How to debug a stack overflow?

Lee Holeva

Other Parts Discussed in Thread: SYSBIOS

In sysbios6, how should I go about debugging the occurance of a random stack overflow? I'm seeing the stack getting wiped-out randomly. For example, in execuiting the code, the stack pointer starts out at 0x98109760 and changes to 0x98106DD0 during normal execution. When the random error occurs, I stop the DSP, and notice that the SP is back to 0x98109760 and DSP is in the idle loop. Sometimes I get an expilict stack overflow error, sometimes I do not.
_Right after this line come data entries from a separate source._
Crystal record: MgCdH2O2F2 (Pm)

This crystal was modelled from CaHOF (Pmn21; itself a constructed crystal) by replacing 50% of the Ca by Cd in an ordered pattern, then replacing Ca by Mg.

How was it computed?
We optimised the atoms and lattice with plane-wave r2SCAN in our DFT code, keeping the symmetry. We then ran the hybrid HSE06 (VASP) on the result. For comparison we relaxed it with PBEsol (our DFT code).

Computing times, on virtual CPUs of a shared AMD EPYC server
Method | k-points | One run
r2SCAN (our DFT code) | 8×5×6 | 49 s on 1 CPU
PBEsol (our DFT code) | 8×5×6 | 27 s on 1 CPU
r2SCAN+D3(BJ)-ATM (our DFT code) | 8×5×6 | 22 s on 1 CPU
mTASK (VASP) | 8×5×6 | not given
LC-ωPBE (VASP) | 4×3×3 | not given
HSE06 (VASP) | 4×3×3 | not given
HSE06+BSE (VASP) | 8×5×6 | not given
One run is the wall time to compute the 8-atom cell from scratch, at fixed geometry with those k-points, plus any analysis of its bands, orbitals and charges, which differs between methods. The time of a method with +BSE in its name includes its semilocal bands and screening, but not the run whose gap it borrows.

Where are the atoms?
data_MgCdH2O2F2
_symmetry_space_group_name_H-M 'Pm'
_symmetry_Int_Tables_number 6
_cell_length_a 4.74
_cell_length_b 3.217
_cell_length_c 5.289
_cell_angle_alpha 90
_cell_angle_beta 90.47
_cell_angle_gamma 90
loop_
_atom_site_label
_atom_site_fract_x
_atom_site_fract_y
_atom_site_fract_z
H1 0.9182 0 0.2314
H2 0.4435 0.5 0.7805
O1 0.7507 0 0.1244
O2 0.2911 0.5 0.9024
F1 0.2668 0 0.3842
F2 0.73 0.5 0.5688
Cd1 0.0016 0 0.7679
Mg1 0.5037 0.5 0.2402

What does the calculation predict?
Property | Method and value
Band gap (eV) | r2SCAN gives 3.53, HSE06 gives 4.72, PBEsol gives 2.78
Formation energy (eV/atom) | r2SCAN gives −2.137, PBEsol gives −1.991
Volume per atom (Å³) | r2SCAN gives 10.08, PBEsol gives 10.04
Mean static permittivity | r2SCAN gives 7.0, PBEsol gives 7.6
Bulk modulus (GPa) | PBEsol gives 89
Harmonic-mean electron mass (m_e) | r2SCAN gives 0.453, PBEsol gives 0.428

In r2SCAN the gap is indirect; the valence edge is mainly O p. LC-ωPBE typically makes a semiconductor's gap 4.5 eV too wide. The hybrid LC-ωPBE in the program VASP disagrees on the band gap, giving 10.44 eV. Excitons were added by the Bethe-Salpeter equation (HSE06+BSE, in VASP), on r2SCAN bands moved rigidly to the gap of HSE06. In tests, such excitons' binding energies lay 10 to 90% above those of published calculations. The ions are held still. In a polar crystal their screening weakens the real binding, at times severalfold if it is well under 1 eV. The equation's k-mesh and limited bands can put its refractive index 5% off, or 10% near the absorption edge. HSE06's gap is often 1 to 3 eV too narrow in a wide-gap crystal, and about 1 eV in a thin film, which puts the excitons too low by as much, and an index up to 15% too high. In HSE06+BSE, the lowest direct exciton's binding energy is 1.10 eV, the lowest bright exciton's energy is 3.69 eV and the mean refractive index at 589 nm is 1.66. The binding energy counts from the smallest direct gap, and that exciton is bright.

What is known of its stability?
At 0 K, r2SCAN finds no imaginary vibration at the zone centre.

Tetragonal Eu2AgGa10Si2 from first principles

The starting structure is that of Pr2PdGa12 (P4/nbm), with Pr replaced by Eu, the Ga on one of its sites replaced by Si, and Pd replaced by Ag.

VASP relaxed the atoms and the lattice in PBE+U, with PBE PAW potentials (Si, Ga_d, Ag, Eu), a 520 eV cutoff, Gaussian smearing of 0.1 eV, U = 6 eV on Eu f and 4×4×2 k-points along the computed cell's own vectors. The spins are collinear and spin–orbit coupling is left out, so no moment has an orbital part. An atom's moment is the part within a sphere round it, so the atoms' moments needn't add up to the cell's. In a test, a search of spin orders like the one below ended with antiparallel spins for three in four known antiferromagnets, and with parallel ones for seven in eight ferromagnets.

Computing times, on virtual CPUs of a shared Intel Xeon server
Method | k-points | Work | Runs | Total CPU time
PBE+U (VASP) | 4×4×2 | 1 cell of 30 atoms, relaxed | 6 | 24 h
A total includes any relaxation, mostly from another method's geometry, and further runs for band edges, spin states, other properties or references, whose cells and meshes can differ.

The PBE+U formation energy is against the pure elements, each relaxed by the same method, and has no fitted corrections. In a test on known compounds, such values lay typically 0.05 eV per atom from measured enthalpies, and over 0.18 in one case of ten. It doesn't show whether the crystal is stable against other compounds.

The crystal is tetragonal (P4/nbm). Its 30-atom cell in POSCAR format:
Eu2AgGa10Si2
1.0
6.3156 0 0
0 6.3156 0
0 0 15.4104
Si Ga Ag Eu
4 20 2 4
Direct
0 0 0.1821
0.5 0.5 0.1821
0.5 0.5 0.8179
0 0 0.8179
0 0 0.3435
0.5 0.5 0.3435
0.5 0.5 0.6565
0 0 0.6565
0.2501 0.7501 0.9077
0.7501 0.7499 0.9077
0.2499 0.2501 0.9077
0.7499 0.2499 0.9077
0.2499 0.7499 0.0923
0.7499 0.7501 0.0923
0.2501 0.2499 0.0923
0.7501 0.2501 0.0923
0.3258 0.8258 0.4302
0.8258 0.6742 0.4302
0.1742 0.3258 0.4302
0.6742 0.1742 0.4302
0.1742 0.6742 0.5698
0.6742 0.8258 0.5698
0.3258 0.1742 0.5698
0.8258 0.3258 0.5698
0.5 0 0
0 0.5 0
0.5 0 0.2458
0 0.5 0.2458
0 0.5 0.7542
0.5 0 0.7542

Spin moments in μB, in the same order of atoms:
PBE+U: −0.01 −0.01 0.01 0.01 0.00 0.00 0.00 0.00 0.00 0.00 0.00 0.00 0.00 0.00 0.00 0.00 0.00 0.00 0.00 0.00 0.00 0.00 0.00 0.00 0.00 0.00 6.73 6.73 −6.73 −6.73

Net spin moment of the 30-atom cell: PBE+U gives 0.00 μB
Formation energy: PBE+U gives −0.235 eV/atom
Volume: PBE+U gives 20.49 Å³ per atom

In PBE+U the state given has antiparallel spins that cancel, and no gap or one of under 0.1 eV. Its spins started with sizes of 7 μB on Eu. The crystal was first relaxed from a start with parallel spins, and two other patterns of signs were then tried at that geometry. The lower lay 3 meV per atom of Eu below the first state, so it was relaxed in its turn and is the one given. The first had parallel spins, with a net moment of 28.12 μB for this cell. So small a difference leaves the true order open. The relaxation kept the symmetry of the atoms and their starting spins. Any distortions of under 0.02 Å were then averaged out.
PdPt3Te7Se (P1)

This crystal was modelled from PdSe2 (Pbca) by replacing 75% of the Pd by Pt in an ordered pattern, then replacing 87.5% of the Se by Te in an ordered pattern.

The geometry is from r2SCAN (our DFT code, 500 eV cutoff). Values from PBEsol (VASP) and the machine-learned potential MACE-MPA-0 follow a separate relaxation.

Computing times, on virtual CPUs of a shared AMD EPYC server
Method | k-points | One run
r2SCAN (our DFT code) | 5×5×5 | 4.4 min on 2 CPUs
PBEsol (VASP) | 5×5×5 | not given
SCAN (VASP) | 5×5×5 | not given
HSE06 (VASP) | 3×3×3 | not given
MACE-MPA-0 | n/a | under 1 s on 1 CPU
One run is the wall time to compute the 12-atom cell from scratch, at fixed geometry with those k-points, plus any analysis of its bands, orbitals and charges, which differs between methods.

The crystal is triclinic (P1). Its primitive cell in fractional coordinates:
a, b, c = 6.599, 6.597, 6.601 Å; α, β, γ = 91.46°, 89.72°, 91.1°
Te 0.1357 0.131 0.3714
Te 0.8632 0.8691 0.6314
Te 0.3677 0.8623 0.863
Te 0.6372 0.1401 0.137
Te 0.3687 0.635 0.3633
Te 0.8684 0.631 0.1308
Te 0.1315 0.3663 0.8662
Se 0.6297 0.3626 0.6401
Pt 0.0012 0.9997 0.9998
Pt 0.5032 0.0078 0.5021
Pt 0.5021 0.4976 0.9928
Pd 0.9914 0.4974 0.502

At 0 K, MACE-MPA-0 finds no imaginary vibration at the zone centre. Its r2SCAN energy of mixing from PdPt3Se8 and PdPt3Te8 in the R-3 structure is +4 meV/atom.

Property | Method and value
Formation energy (eV/atom) | r2SCAN gives −0.266, PBEsol gives −0.298, MACE-MPA-0 gives −0.307
Volume per atom (Å³) | r2SCAN gives 23.94, PBEsol gives 23.18, MACE-MPA-0 gives 24.48
Bulk modulus (GPa) | r2SCAN gives 95, PBEsol gives 105, MACE-MPA-0 gives 71
Shear modulus (GPa) | r2SCAN gives 30, PBEsol gives 33, MACE-MPA-0 gives 25

It has no band gap in r2SCAN.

Crystal record: Pd6TlBBi (P-6)

Pd6TlBBi was built from Pd6AlBBi (P-6; itself made from Ni6BSi2 by substitution) by replacing Al by Tl.

Structure relaxed by r2SCAN in the program VASP. Relaxed separately: PBEsol (VASP) and the machine-learned potential SevenNet-l3i5.

Computing times, on virtual CPUs of a shared AMD EPYC server
Method | k-points | One run
r2SCAN (VASP) | 5×5×10 | not given
r2SCAN (GPAW) | 5×5×10 | 4.2 min on 8 CPUs
PBEsol (VASP) | 5×5×10 | not given
LAK (VASP) | 5×5×10 | not given
SevenNet-l3i5 | n/a | under 1 s on 1 CPU
One run is the wall time to compute the 9-atom cell from scratch, at fixed geometry with those k-points, plus any analysis of its bands, orbitals and charges, which differs between methods.

The density of states is a broadened average over interpolated bands, and can be 20% or more from the value at the Fermi level itself.

The crystal is hexagonal (P-6). Its primitive cell in extended XYZ format, in Å:
9
Lattice="0 3.6158 -6.2628 0 3.6158 6.2628 3.2191 0 0" pbc="T T T"
B 1.61 0 0
Tl 0 3.616 -2.088
Pd 0 5.637 0.005
Pd 0 0.801 1.379
Pd 1.61 2.676 -0.018
Pd 1.61 5.878 -2.309
Pd 0 4.409 4.88
Pd 1.61 2.293 -3.936
Bi 0 3.616 2.088

Property | Method and value
Formation energy (eV/atom) | r2SCAN gives −0.183, PBEsol gives −0.200, SevenNet-l3i5 gives −0.175
Volume per atom (Å³) | r2SCAN gives 16.20, PBEsol gives 15.72, SevenNet-l3i5 gives 16.36
Density of states at E_F (states/eV per atom) | r2SCAN gives 0.34, PBEsol gives 0.35

It has no band gap in r2SCAN, and the states at the Fermi level are mainly Pd d.

At 0 K, SevenNet-l3i5 finds it unstable, with imaginary vibration at the zone centre (down to 53i cm⁻¹).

K3SiBr7 (P4/mbm)

K3SiBr7 was modelled from K3SiF7 (P4/mbm) by replacing F by Br.

How was it computed?
The geometry is from r2SCAN (VASP, 520 eV cutoff) under symmetry constraints. Single-point runs followed with the hybrid HSE06@PBE (GPAW).

Computing times, on virtual CPUs of a shared Intel Xeon server
Method | k-points | One run
r2SCAN (VASP) | 3×3×4 | not given
r2SCAN (GPAW) | 3×3×4 | 25 min on 8 CPUs
rSCAN (Quantum ESPRESSO) | 3×3×4 | not given
HSE06@PBE (GPAW) | 2×2×2 | 3.3 min on 8 CPUs
One run is the wall time to compute the 22-atom cell from scratch, at fixed geometry with those k-points, plus any analysis of its bands, orbitals and charges, which differs between methods.

A machine-learned potential finds that this structure, once disturbed, distorts and gains at least 16 meV per atom. The formation energy's elemental references include the Br2 molecule.

Where are the atoms?
The crystal is tetragonal (P4/mbm). Its primitive cell in extended XYZ format, in Å:
22
Lattice="10.0969 0 0 0 10.0969 0 0 0 7.0746" pbc="T T T"
Br 8.902 3.854 5.344
Br 1.195 6.243 5.344
Br 6.243 8.902 5.344
Br 3.854 1.195 5.344
Br 8.902 3.854 1.73
Br 3.854 1.195 1.73
Br 6.243 8.902 1.73
Br 1.195 6.243 1.73
Br 0 0 3.537
Br 5.048 5.048 3.537
Br 3.367 8.415 0
Br 8.415 6.73 0
Br 1.682 3.367 0
Br 6.73 1.682 0
Si 0 5.048 0
Si 5.048 0 0
K 6.777 1.729 3.537
K 1.729 3.319 3.537
K 8.368 6.777 3.537
K 3.319 8.368 3.537
K 5.048 5.048 0
K 0 0 0

What is known of its stability?
At 0 K, the machine-learned potential SevenNet-l3i5 finds it unstable, with imaginary vibration at the zone centre (down to 34i cm⁻¹).

What does the calculation predict?
Band gap (eV): r2SCAN gives 2.29, HSE06@PBE gives 2.96
Formation energy (eV/atom): r2SCAN gives −1.484
Volume per atom (Å³): r2SCAN gives 32.78
Harmonic-mean electron mass (m_e): r2SCAN gives 0.938

In r2SCAN the gap is nearly direct; the valence edge is mainly Br p; the conduction edge is mainly Br p and Si s.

Magnetic moments of CaCr4Zn8 (I4/mmm)

The starting structure is that of CaFe4Al8 (I4/mmm), with Fe replaced by Cr, and Al replaced by Zn.

VASP relaxed the atoms and the lattice in PBE, with PBE PAW potentials (Ca_pv, Cr_pv, Zn), a 520 eV cutoff, Gaussian smearing of 0.1 eV and 6×3×3 k-points along the computed cell's own vectors. The spins are collinear and spin–orbit coupling is left out, so no moment has an orbital part. An atom's moment is the part within a sphere round it, so the atoms' moments needn't add up to the cell's. In a test, such moments on V to Ni lay typically 0.2 to 0.4 μB from measured ordered moments. In a test, a search of spin orders like the one below ended with antiparallel spins for three in four known antiferromagnets, and with parallel ones for seven in eight ferromagnets.

Computing times, on virtual CPUs of a shared Intel Xeon server
Method | k-points | Work | Runs | Total CPU time
PBE (VASP) | 6×3×3 | 1 cell of 26 atoms, relaxed | 19 | 19 h
A total includes any relaxation, mostly from another method's geometry, and further runs for band edges, spin states, other properties or references, whose cells and meshes can differ.

The PBE formation energy is against the pure elements, each relaxed by the same method, and has no fitted corrections. In a test on known compounds, such values lay typically 0.05 eV per atom from measured enthalpies, and over 0.18 in one case of ten.

The crystal is tetragonal (I4/mmm). Its 26-atom cell in POSCAR format:
CaCr4Zn8
1.0
0 0 4.7561
0 9.3505 0
-9.3505 0 0
Ca Cr Zn
2 8 16
Direct
0 0 0
0.5 0.5 0.5
0.75 0.25 0.75
0.25 0.25 0.75
0.25 0.75 0.75
0.25 0.25 0.25
0.25 0.75 0.25
0.75 0.75 0.25
0.75 0.25 0.25
0.75 0.75 0.75
0 0.3508 0
0 0.6492 0
0 0 0.3508
0 0 0.6492
0 0.2606 0.5
0.5 0.2394 0
0.5 0 0.7606
0 0.5 0.7394
0.5 0.8508 0.5
0.5 0.1492 0.5
0.5 0.5 0.8508
0.5 0.5 0.1492
0.5 0.7606 0
0 0.7394 0.5
0 0.5 0.2606
0.5 0 0.2394

Spin moments in μB, in the same order of atoms:
PBE: 0.00 0.00 2.50 −2.50 2.50 2.50 −2.50 2.50 −2.50 −2.50 0.00 0.00 0.00 0.00 0.00 0.00 0.00 0.00 0.00 0.00 0.00 0.00 0.00 0.00 0.00 0.00

Property | Method and value
Net spin moment of the 26-atom cell | PBE gives 0.00 μB
Formation energy | PBE gives 0.115 eV/atom
Volume | PBE gives 15.99 Å³ per atom

In PBE the state given has antiparallel spins that cancel, and no gap or one of under 0.1 eV. Its spins started with sizes of 3 μB on Cr. The cell was doubled to hold this order. The crystal was first relaxed from a start with parallel spins, and two other patterns of signs were then tried at that geometry. The lower lay 37 meV per atom of Cr below the first state, so it was relaxed in its turn and is the one given. The first had no atom with a moment of 0.1 μB or more, with a net moment of 0.03 μB for this cell. An order that wasn't tried may lie lower. The relaxation kept the symmetry of the atoms and their starting spins. Any distortions of under 0.02 Å were then averaged out.

As the formation energy is positive, the crystal is unstable against its elements in this method.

This is doubly difficult to figure-out as the stack corruption is not deterministic, processing the same sequence of images multiple times, the error happens randomly at any image in the sequence. Is there a way to instrument my code using the System Analyzer to leave a trace of the events that led up the stack corruption?

Lee

over 13 years ago

0 MarkGrosen over 13 years ago

TI__Expert 4125 points

Lee,

Have you tried the suggestions in Section 3.5.4 of the SYS/BIOS User's Guide, "Testing for Stack Overflow", pasted below:

3.5.4 Testing for Stack Overflow
When a task uses more memory than its stack has been allocated, it can write
into an area of memory used by another task or data. This results in
unpredictable and potentially fatal consequences. Therefore, a means of
checking for stack overflow is useful.
By default, the Task module checks to see whether a Task stack has
overflowed at each Task switch. To improve Task switching latency, you can
disable this feature the Task.checkStackFlag property to false.
The function Task_stat() can be used to watch stack size. The structure
returned by Task_stat() contains both the size of its stack and the maximum
number of MAUs ever used on its stack, so this code segment could be used
to warn of a nearly full stack:
Task_Stat statbuf; /* declare buffer */
Task_stat(Task_self(), &statbuf); /* call func to get status */
if (statbuf.used > (statbuf.stacksize * 9 / 10)) {
Log_printf(&trace, "Over 90% of task's stack is in use.\n")
}
See the Task_stat() information in the "ti.sysbios.knl" package
documentation in the online documentation.
You can use the Runtime Object Viewer (ROV) to examine run-time Task
stack usage. For information, see Section 6.5.3.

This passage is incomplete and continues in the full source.